* WHAT THE EXERCISE ASKS *
Repeat exactly, and only, the lines of the entries below from the one with "Al 6.246 0.804 17.567" through the one with "Al 7.673 6.414 17.605", both ends included.

* RECORDS FOR THE TASK *
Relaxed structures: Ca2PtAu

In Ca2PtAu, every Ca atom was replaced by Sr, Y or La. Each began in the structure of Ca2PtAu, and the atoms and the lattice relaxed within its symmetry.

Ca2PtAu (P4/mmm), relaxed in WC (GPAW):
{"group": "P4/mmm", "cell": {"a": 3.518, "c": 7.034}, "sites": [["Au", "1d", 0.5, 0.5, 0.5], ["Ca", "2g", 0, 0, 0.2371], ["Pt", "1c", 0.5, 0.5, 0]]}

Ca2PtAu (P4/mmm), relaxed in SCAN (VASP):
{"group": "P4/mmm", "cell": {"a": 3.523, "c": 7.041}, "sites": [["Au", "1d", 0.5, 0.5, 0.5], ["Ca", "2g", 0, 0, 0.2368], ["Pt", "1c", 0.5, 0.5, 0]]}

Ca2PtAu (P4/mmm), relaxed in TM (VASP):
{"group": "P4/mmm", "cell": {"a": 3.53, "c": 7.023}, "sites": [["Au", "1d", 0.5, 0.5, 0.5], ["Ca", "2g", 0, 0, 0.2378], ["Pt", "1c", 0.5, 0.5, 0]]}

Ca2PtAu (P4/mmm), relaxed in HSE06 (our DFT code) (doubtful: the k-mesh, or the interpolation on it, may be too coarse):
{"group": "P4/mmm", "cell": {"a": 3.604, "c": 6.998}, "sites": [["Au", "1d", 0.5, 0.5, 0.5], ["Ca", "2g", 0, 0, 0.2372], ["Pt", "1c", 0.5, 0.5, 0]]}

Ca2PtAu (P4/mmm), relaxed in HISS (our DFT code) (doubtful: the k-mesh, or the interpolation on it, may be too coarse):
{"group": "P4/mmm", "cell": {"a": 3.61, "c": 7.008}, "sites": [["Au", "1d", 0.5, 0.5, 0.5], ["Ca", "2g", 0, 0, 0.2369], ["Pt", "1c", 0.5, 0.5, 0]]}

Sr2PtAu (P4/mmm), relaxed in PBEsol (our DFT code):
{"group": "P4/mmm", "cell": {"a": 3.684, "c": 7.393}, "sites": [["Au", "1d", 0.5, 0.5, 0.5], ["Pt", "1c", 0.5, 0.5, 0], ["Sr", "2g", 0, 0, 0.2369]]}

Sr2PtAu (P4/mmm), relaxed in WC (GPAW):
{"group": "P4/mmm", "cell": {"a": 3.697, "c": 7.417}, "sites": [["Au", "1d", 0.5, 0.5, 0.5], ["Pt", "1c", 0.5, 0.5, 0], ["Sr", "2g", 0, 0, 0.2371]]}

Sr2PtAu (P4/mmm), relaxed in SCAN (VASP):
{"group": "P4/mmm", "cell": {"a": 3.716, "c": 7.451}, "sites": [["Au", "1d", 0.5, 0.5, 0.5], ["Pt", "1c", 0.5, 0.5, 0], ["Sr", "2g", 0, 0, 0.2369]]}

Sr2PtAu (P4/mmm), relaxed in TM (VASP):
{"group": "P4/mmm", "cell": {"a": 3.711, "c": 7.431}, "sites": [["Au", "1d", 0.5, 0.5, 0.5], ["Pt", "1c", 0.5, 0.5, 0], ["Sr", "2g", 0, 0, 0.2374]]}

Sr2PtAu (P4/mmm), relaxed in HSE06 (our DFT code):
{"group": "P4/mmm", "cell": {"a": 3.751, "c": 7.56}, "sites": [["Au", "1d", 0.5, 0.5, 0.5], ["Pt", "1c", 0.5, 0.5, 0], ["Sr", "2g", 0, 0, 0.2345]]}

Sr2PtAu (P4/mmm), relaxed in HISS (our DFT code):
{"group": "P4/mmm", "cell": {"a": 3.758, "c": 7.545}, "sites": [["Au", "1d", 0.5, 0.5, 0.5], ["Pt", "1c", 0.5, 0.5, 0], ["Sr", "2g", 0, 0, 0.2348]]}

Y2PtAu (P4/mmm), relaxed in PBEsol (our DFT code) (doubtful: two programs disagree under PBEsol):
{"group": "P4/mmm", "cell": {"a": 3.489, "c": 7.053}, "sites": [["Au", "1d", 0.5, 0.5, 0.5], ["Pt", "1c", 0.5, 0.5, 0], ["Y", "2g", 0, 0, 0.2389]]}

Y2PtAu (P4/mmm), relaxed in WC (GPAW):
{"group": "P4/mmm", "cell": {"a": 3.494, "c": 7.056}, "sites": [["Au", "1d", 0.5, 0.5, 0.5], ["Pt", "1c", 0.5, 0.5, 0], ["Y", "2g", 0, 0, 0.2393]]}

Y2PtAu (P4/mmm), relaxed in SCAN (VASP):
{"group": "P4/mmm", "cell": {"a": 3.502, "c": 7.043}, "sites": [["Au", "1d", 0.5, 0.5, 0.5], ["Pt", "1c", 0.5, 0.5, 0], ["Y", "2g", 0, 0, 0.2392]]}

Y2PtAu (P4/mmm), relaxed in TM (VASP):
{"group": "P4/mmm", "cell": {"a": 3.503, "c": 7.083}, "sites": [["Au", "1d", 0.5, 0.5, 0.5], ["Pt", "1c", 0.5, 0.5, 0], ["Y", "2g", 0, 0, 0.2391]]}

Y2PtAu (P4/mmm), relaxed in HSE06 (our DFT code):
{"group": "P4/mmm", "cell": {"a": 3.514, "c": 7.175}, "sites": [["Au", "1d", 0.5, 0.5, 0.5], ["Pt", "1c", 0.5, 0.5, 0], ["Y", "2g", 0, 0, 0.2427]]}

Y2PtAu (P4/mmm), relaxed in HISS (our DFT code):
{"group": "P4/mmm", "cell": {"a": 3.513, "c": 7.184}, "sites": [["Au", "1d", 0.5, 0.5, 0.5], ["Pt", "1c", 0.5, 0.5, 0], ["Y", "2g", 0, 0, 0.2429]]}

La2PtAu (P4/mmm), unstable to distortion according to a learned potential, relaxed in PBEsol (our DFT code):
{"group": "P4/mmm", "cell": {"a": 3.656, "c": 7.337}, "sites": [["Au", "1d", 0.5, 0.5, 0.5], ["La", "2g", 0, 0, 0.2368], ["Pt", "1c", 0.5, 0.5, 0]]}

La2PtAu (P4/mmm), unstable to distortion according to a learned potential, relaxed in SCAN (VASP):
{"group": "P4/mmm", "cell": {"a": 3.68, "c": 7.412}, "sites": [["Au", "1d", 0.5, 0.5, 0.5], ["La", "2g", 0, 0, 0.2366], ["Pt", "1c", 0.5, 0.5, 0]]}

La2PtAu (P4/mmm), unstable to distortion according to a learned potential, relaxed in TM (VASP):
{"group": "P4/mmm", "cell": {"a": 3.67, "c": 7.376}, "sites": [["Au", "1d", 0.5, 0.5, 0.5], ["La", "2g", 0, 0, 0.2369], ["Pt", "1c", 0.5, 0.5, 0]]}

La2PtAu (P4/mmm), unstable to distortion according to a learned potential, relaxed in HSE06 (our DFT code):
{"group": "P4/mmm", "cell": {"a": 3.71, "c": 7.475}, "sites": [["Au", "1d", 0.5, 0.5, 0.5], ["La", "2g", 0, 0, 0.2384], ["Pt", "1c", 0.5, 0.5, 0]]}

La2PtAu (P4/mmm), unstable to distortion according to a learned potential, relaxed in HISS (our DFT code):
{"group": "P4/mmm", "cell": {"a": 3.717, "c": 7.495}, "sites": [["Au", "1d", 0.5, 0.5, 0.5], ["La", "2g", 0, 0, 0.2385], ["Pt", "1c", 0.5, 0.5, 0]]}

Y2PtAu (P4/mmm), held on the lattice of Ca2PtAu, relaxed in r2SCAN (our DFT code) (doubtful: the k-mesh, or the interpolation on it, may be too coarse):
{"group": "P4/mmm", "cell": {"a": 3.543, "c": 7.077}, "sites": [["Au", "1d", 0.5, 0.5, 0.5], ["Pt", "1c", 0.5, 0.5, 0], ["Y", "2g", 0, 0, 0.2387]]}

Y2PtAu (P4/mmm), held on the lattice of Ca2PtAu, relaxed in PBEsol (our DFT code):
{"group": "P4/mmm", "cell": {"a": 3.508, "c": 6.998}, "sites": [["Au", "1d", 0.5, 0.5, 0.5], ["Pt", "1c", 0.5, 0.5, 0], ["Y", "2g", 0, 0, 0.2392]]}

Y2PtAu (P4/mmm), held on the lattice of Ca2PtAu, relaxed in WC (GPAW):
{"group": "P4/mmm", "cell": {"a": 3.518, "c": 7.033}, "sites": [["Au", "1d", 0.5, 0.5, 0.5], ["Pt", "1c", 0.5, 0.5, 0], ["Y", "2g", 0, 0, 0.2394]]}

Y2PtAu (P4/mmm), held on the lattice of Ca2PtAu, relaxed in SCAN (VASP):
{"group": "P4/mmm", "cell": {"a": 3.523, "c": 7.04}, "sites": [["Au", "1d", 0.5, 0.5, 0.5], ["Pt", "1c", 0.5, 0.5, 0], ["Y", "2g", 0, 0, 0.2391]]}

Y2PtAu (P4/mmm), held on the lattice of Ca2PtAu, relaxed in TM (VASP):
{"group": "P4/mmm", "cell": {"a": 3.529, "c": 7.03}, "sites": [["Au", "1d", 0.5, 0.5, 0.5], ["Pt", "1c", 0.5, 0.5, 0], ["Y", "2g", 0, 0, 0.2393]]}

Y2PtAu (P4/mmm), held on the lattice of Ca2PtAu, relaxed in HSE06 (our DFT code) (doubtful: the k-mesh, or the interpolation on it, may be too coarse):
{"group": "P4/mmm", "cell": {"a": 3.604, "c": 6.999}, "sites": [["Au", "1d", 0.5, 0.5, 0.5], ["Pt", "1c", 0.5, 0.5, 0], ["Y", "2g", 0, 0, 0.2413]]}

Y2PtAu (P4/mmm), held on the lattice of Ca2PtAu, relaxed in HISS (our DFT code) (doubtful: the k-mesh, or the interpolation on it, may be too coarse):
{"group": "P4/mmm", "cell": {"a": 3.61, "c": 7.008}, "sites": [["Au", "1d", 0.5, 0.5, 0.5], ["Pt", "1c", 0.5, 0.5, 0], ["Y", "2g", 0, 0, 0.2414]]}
* * *
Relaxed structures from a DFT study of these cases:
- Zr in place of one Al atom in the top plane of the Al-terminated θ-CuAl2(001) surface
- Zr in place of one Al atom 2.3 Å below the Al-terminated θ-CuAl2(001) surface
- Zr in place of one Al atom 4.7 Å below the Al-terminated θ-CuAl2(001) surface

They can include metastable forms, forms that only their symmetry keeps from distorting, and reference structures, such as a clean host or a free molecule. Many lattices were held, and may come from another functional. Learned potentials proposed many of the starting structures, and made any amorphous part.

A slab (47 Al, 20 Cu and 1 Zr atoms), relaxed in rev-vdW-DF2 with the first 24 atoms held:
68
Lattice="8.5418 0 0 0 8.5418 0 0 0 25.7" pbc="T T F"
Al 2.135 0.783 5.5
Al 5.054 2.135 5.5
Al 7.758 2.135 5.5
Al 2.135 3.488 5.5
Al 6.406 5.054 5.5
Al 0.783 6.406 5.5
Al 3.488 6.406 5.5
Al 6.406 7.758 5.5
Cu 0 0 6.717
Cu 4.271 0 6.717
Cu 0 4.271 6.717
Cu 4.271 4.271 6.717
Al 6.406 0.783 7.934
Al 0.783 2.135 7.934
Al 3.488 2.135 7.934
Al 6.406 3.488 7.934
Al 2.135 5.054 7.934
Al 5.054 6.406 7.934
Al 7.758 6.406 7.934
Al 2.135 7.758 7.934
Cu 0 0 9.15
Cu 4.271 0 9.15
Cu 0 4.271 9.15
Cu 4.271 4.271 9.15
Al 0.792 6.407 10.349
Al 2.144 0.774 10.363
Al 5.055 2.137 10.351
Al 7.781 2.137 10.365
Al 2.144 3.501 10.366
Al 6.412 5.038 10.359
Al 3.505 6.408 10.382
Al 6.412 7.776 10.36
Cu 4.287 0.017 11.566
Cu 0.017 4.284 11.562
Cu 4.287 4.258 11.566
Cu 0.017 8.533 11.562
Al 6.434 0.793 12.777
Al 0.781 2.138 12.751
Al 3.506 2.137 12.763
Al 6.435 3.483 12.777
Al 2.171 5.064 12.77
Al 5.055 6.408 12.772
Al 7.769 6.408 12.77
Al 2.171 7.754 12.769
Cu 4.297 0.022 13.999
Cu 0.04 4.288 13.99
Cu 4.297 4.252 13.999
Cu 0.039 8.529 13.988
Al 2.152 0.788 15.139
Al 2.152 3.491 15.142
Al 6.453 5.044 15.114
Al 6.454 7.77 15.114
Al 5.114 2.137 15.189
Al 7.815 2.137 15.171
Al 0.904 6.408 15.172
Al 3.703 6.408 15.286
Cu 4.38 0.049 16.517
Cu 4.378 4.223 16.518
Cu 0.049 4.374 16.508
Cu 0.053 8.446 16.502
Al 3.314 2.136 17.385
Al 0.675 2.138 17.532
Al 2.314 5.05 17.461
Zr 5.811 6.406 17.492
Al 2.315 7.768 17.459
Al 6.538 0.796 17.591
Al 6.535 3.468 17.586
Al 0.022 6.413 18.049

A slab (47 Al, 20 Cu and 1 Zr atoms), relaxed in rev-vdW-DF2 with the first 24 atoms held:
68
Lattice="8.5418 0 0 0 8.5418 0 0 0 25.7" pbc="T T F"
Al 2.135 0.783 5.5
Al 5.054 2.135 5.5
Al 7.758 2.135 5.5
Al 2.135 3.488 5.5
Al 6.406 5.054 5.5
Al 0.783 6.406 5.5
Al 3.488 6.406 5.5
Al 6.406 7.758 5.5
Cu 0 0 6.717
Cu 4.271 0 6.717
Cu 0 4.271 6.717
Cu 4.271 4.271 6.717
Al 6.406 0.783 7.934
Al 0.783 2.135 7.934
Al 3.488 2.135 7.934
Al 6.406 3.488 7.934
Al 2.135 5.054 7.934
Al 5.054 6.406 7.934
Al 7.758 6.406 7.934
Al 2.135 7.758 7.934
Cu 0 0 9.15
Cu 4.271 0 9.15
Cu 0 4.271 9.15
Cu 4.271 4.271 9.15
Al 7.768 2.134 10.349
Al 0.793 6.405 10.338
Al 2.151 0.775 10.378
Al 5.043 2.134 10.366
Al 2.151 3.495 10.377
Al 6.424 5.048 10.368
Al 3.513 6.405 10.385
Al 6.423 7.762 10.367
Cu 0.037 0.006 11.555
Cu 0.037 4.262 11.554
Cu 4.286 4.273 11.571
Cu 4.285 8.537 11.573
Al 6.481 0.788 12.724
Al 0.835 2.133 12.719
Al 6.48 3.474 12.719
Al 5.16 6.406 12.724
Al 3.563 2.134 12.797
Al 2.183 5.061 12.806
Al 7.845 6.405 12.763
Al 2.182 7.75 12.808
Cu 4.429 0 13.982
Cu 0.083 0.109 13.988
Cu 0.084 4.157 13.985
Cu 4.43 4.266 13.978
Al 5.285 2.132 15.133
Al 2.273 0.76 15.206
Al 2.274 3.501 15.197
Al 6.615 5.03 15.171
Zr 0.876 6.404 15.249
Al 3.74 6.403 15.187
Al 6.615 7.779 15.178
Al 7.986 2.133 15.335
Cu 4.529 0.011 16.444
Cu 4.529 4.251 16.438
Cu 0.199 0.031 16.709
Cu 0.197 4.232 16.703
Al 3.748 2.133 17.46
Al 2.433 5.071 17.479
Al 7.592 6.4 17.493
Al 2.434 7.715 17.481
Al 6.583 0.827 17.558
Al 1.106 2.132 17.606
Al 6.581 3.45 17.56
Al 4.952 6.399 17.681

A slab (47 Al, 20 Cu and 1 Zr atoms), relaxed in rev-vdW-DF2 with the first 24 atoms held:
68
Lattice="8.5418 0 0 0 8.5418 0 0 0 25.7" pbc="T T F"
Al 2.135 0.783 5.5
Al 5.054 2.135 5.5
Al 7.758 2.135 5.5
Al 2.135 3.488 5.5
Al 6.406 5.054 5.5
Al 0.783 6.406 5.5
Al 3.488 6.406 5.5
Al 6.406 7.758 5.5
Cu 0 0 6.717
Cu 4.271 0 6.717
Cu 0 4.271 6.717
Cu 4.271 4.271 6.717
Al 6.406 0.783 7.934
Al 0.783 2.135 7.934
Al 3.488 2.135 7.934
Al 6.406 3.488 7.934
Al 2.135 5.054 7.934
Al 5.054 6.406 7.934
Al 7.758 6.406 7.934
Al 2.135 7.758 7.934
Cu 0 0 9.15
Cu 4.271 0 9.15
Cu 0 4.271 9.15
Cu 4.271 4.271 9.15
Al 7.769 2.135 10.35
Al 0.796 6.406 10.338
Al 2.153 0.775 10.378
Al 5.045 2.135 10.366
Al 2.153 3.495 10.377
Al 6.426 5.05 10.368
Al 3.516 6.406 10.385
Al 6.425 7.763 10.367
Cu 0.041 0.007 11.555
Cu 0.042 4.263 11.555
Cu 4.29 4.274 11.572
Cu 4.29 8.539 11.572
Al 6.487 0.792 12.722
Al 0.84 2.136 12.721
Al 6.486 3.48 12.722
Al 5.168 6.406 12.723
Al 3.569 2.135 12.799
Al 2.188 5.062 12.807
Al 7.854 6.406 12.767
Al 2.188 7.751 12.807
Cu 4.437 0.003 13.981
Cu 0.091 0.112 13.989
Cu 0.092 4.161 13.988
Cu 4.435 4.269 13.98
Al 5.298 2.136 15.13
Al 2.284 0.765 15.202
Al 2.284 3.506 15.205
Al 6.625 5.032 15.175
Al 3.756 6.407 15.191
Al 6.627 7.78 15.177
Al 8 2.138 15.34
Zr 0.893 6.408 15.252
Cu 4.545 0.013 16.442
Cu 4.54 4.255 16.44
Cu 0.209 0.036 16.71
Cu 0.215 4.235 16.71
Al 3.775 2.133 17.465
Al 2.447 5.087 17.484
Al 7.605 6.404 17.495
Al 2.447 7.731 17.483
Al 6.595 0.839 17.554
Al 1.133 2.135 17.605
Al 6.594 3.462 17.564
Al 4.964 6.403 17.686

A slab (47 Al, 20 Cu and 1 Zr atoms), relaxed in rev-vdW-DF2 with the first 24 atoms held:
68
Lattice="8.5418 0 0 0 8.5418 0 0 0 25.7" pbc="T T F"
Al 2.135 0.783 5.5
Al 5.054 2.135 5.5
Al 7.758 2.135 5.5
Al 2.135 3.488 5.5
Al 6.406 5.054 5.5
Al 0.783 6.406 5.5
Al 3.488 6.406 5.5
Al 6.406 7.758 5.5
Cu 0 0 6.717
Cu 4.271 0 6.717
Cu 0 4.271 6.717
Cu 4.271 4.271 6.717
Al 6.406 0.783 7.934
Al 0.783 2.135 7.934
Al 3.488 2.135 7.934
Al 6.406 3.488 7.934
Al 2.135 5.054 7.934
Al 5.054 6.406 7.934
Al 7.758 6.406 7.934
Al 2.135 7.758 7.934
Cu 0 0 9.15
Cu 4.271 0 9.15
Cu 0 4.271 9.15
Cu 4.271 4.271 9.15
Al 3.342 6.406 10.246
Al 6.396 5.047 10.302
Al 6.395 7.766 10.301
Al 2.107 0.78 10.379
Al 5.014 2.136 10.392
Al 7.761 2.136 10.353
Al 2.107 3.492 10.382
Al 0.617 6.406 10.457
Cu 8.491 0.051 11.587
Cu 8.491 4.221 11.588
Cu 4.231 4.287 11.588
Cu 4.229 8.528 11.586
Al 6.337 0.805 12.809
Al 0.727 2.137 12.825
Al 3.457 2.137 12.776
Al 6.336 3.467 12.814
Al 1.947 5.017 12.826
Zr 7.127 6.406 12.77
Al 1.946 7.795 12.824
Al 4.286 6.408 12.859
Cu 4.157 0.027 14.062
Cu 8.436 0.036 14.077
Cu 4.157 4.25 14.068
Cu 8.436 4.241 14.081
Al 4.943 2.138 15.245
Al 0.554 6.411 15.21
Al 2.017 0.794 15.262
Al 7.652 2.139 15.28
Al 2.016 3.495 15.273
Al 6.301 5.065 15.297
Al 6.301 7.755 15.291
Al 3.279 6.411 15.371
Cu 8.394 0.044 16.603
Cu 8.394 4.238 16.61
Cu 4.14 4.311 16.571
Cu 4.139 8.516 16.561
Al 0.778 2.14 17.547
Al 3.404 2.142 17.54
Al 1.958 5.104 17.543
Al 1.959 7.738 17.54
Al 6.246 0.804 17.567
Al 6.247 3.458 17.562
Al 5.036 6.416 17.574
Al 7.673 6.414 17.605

* TASK OUTPUT *
Al 6.246 0.804 17.567
Al 6.247 3.458 17.562
Al 5.036 6.416 17.574
Al 7.673 6.414 17.605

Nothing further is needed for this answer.